_To do_
Extract, from the records beneath this instruction, each line that contains the word "remark".

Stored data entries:
◇ ◇ ◇ ◇
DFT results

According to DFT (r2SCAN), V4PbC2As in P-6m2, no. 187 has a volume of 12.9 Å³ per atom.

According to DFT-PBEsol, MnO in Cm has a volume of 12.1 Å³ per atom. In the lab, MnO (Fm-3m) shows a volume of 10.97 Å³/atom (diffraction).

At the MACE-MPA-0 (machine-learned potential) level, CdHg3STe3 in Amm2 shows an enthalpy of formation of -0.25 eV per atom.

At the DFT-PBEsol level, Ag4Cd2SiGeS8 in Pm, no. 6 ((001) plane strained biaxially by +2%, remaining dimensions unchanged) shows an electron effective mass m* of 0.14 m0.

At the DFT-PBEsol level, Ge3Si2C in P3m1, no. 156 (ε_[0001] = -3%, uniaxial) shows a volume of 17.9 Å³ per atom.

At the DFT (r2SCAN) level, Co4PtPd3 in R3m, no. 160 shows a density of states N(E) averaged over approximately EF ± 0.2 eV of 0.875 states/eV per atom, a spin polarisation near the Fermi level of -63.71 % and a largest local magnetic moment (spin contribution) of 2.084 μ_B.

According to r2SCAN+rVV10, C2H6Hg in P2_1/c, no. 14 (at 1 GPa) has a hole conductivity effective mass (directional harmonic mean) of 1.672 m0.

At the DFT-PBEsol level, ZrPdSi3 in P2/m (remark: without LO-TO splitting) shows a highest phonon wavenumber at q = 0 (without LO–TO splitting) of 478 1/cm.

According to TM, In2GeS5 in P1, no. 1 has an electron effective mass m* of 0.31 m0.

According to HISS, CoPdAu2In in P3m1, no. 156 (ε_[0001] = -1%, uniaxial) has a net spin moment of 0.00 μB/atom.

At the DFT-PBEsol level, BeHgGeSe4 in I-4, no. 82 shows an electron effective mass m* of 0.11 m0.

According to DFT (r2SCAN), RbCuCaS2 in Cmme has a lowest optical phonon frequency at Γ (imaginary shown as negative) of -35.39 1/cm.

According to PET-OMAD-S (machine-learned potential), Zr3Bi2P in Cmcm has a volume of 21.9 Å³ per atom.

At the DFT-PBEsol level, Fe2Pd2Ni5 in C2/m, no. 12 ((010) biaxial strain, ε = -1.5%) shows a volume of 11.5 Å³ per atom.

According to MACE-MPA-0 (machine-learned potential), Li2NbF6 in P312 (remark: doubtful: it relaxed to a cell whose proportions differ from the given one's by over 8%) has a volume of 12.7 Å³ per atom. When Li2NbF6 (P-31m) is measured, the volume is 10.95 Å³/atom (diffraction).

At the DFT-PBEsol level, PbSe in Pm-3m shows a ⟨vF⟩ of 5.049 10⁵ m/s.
◇ ◇ ◇ ◇
_Exercise answer_
At the DFT-PBEsol level, ZrPdSi3 in P2/m (remark: without LO-TO splitting) shows a highest phonon wavenumber at q = 0 (without LO–TO splitting) of 478 1/cm.
According to MACE-MPA-0 (machine-learned potential), Li2NbF6 in P312 (remark: doubtful: it relaxed to a cell whose proportions differ from the given one's by over 8%) has a volume of 12.7 Å³ per atom. When Li2NbF6 (P-31m) is measured, the volume is 10.95 Å³/atom (diffraction).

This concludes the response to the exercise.